◆ About this exercise:
Do these statements agree with the message about installing Debian on RAID? Answer yes or no for each, and quote the deciding words from the message exactly.
1. Creating an installer cd with a kernel containing the 0.90 raid patches is easy.
2. The install manual has a sketchy discussion of replacing the kernel which is going to be installed.
3. According to Robert Varga, fstab and lilo.conf can be modified manually.

◆ Document extract:

2000-09-29 Thread Adam Di Carlo

Robert Varga [EMAIL PROTECTED] writes:

 - is there an easy way to create an installer cd with a kernel
 containing the 0.90 raid patches and the necessary files from raidtools2
 included?

Not easy, no.  It should be possible ifyou get the boot-floppies
package and muck with the source.

 - is there a way to replace the kernel which is going to be installed by
 the installer (to one containing raid0.90 patches and raid1 compiled into 
 the kernel)?

Sure, see the install manual for a sketchy discussion of this.  Better
yet, replace the kernel-image and pcmcia modules packages in 'local'
or 'Incoming' areas.

 - is there a way to manually carry out everything the installer does when
 I mount a filesystem in the menu?

Eh?

 If this is possible then could you please tell me how to do it, or give
 me an url at which I can find information regarding how to do it?

Use the source.  No easy way, unfortunately, yet.  Someone here may
have patches; I don't.

 All it is needed to install debian directly onto root-raid with manual
 help is this, since creating the raid arrays can be carried out manually,
 and fstab and lilo.conf can be modified manually as well.

Then why not just install normally to a non-raid root, and then
install the raid tools from that base system and go from there?

◆ Entries shown:
Within r2SCAN+U, MgMnO3 (space group Cmcm) is found to have a volume of 9.0 Å³ per atom. Li2Sc2CO2 (space group R-3m) was studied in DFT-PBEsol, where its static dielectric constant equals 45.5. Within DFT-r2SCAN, Fe2Pd (space group Fd-3m) is found to have a volume of 13.1 Å³ per atom. Pb4MgSeS4 (space group I4/m) was studied in r2SCAN+rVV10, where its density equals 6.99 g/cm³, its energy above competing phases equals 49 meV/atom and its cohesive energy equals 3.75 eV/atom. PrCuO3 (space group R-3c) was studied in r2SCAN+U (remark: 4f moments left out), where its largest atomic moment equals 0.80 μB, its magnetisation equals 0.00 T and its lead of parallel spins over the best other order equals -195 meV per magnetic atom. Within MPB, on r2SCAN+rVV10 with the gap of HSE06, AgAsSe2 (space group R-3) is found to have a least pitch of two waveguides at 1550 nm of 1044 nm. Experiment gives HgO (Pnma) a density of 11.14 g/cm³ (298 K). Within r2SCAN+D4, HgO (space group P6_3/mmc) is found to have a density of 10.73 g/cm³, an energy above competing phases of 166 meV/atom and a states at Fermi level of 0.05 per eV per atom. Within DFT-r2SCAN, Ti2NbWC4 (space group I-4m2) is found to have a bulk modulus of 311 GPa. Within DFT-r2SCAN, Hf3C2N (space group P-3m1) is found to have a volume of 12.2 Å³ per atom. Within DFT-r2SCAN, CaZn9Si2 (space group I4_1/amd) is found to have a volume of 15.9 Å³ per atom. Sr2InO(OH)3 (space group R3m) (gap: G0W0) was studied in G0W0@r2SCAN, where its computed least direct gap by G0W0, before the exciton equals 3.19 eV. ZnGaGeN3 (space group Cm) (temperature: 300, grain: 20) was studied in DFT-r2SCAN, where its lattice thermal conductivity along c at 300 K by the Boltzmann equation in r2SCAN equals 67.88 W/(m K). BaSr2V2O8 (space group R-3m) was studied in r2SCAN+rVV10, where its formation energy equals -3.19 eV per atom. the CaPt3O6 (001) surface (space group Immm) was studied in DFT-r2SCAN, where its work function equals 5.47 eV. Ca3Sc4O8 (space group Cmcm) was studied in r2SCAN, from the optical spectrum, where its plasma energy of the free electrons equals 2.72 eV. Within r2SCAN+U, NiSnSi2O7 (space group C2) is found to have a largest atomic moment of 1.74 μB, a magnetisation of 0.00 T and a lead of parallel spins over the best other order of -1 meV per magnetic atom.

Calculations on NiAs-type nickel(II) telluride (space group No. 194) (partner: MgO(001)) with a learned potential, on a structure that it relaxed and DFT didn't yield a work of adhesion W_ad with MgO(001) from a machine-learning potential (structure relaxed with that potential, not DFT) of 0.26 J m-2, a W_ad/W_coh with MgO(001) (MLIP energies and geometry, not DFT-relaxed) of 0.25 and an interface energy with MgO(001) (MLIP, on an MLIP-relaxed structure without DFT relaxation) of 1.45 J m-2.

DFT results

anatase TiO2 (I41/amd), -1.6% biaxial strain in the (100) plane by CHGNet 0.3.0 (machine-learned potential) → volume 12 Å³/atom; vs experiment: unstrained TiO2 (I41/amd): volume = 11.36 Å³/atom (diffraction)
Ti2CuAl (P3m1) by r2SCAN → volume 15 Å³/atom
LuAu3Al7 (R-3c), uniaxially strained by -0.5% along [11-20] by PBE → volume 18 Å³/atom; vs experiment: unstrained LuAu3Al7 (R-3c): volume = 17.52 Å³/atom (diffraction)
MgCdTe2 (P-4m2), uniaxially strained by -0.8% along [001] by PBE → volume 35 Å³/atom
HfS2 (P21/c) by PET-MAD-S 1.6 (machine-learned potential) → volume 20 Å³/atom
Cd3Zn3S5Se (P3m1), uniaxially strained by +3% along [11-20] by LDA → volume 22 Å³/atom
Al3NPAs (P3m1) by LDA → volume 17 Å³/atom
tetragonal SrRuO3 (I4/mcm), uniaxially strained by +2.4% along [110] by MACE-MPA-0 (machine-learned potential) → volume 13 Å³/atom; vs experiment: unstrained SrRuO3 (Pnma): volume = 12.08 Å³/atom (diffraction)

NbMnBa2O6 (C2/c, no. 15) by r2SCAN+U -> mean combined spin moment of each Mn atom and the polarization it induces 4 Bohr magnetons
high-temperature BaSiO3 by r2SCAN meta-GGA -> ratio of bulk modulus to shear modulus 1.94, longitudinal sound velocity v_L 4.83 km s⁻¹, transverse sound velocity 2.67 km s⁻¹, average sound speed v_avg 2.97 km s⁻¹, Debye temp. 351 K, lower limit of lattice thermal conductivity 0.89 W/(m·K)
ZnMg30CaO32 (P4/mmm, no. 123) by r2SCAN meta-GGA -> energy above the convex hull 19 meV per atom, E_coh per atom 5.20 eV atom⁻¹, mass per unit volume 3.69 g/cm³
Sb3AsSe6 (P2_1/m, no. 11) by HSE06 hybrid DFT -> calculated electronic band gap 0.39 eV
C10H15Br2Cl3O (P21) by r2SCAN+rVV10 shifted to the HSE06 gap -> static refractive index n(0) 1.70, electronic dielectric constant 2.88, RI at 589 nm 1.72, Δn (long-wavelength limit) 0.114, birefringence at 589 nm 0.128, Abbe number 41
RhZr2As (Amm2, no. 38) by r2SCAN meta-GGA -> V/N 18.6 Å3/atom
Mo3InLiO8 (P3m1, no. 156) by r2SCAN+U -> bulk modulus 191 GPa
PbAu2Ca3 (P4/mmm, no. 123) by r2SCAN meta-GGA -> shortest Ca–Au distance 3.12 Å, shortest Ca–Pb distance 3.38 Å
Simulation summary

* Ba6PtTi5O18 (P3m1): r2SCAN meta-GGA Ba 5p PDOS per atom integrated over occupied states 5.9, band center ε_5p − E_VBM of occupied Ba states -10.86 eV, Pt 5d PDOS per atom integrated over occupied states 7.6, band center ε_5d − E_VBM of occupied Pt states -3.75 eV, Ti 3d PDOS per atom integrated over occupied states 2.0, band center ε_3d − E_VBM of occupied Ti states -3.42 eV
* Pd-Pt-Au compound Pd₄Pt₂Au (#12): r2SCAN meta-GGA Pd 4d PDOS per atom integrated over occupied states 9.3, normalized first moment of the occupied Pd 4d projected density of states about EF -2.50 eV, Pt 5d PDOS per atom integrated over occupied states 8.9, normalized first moment of the occupied Pt 5d projected density of states about EF -3.02 eV, Au 5d PDOS per atom integrated over occupied states 9.7, normalized first moment of the occupied Au 5d projected density of states about EF -4.10 eV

◆ Answer section:
1. No: "Not easy, no."
2. Yes: "Sure, see the install manual for a sketchy discussion of this."
3. Yes: "fstab and lilo.conf can be modified manually as well"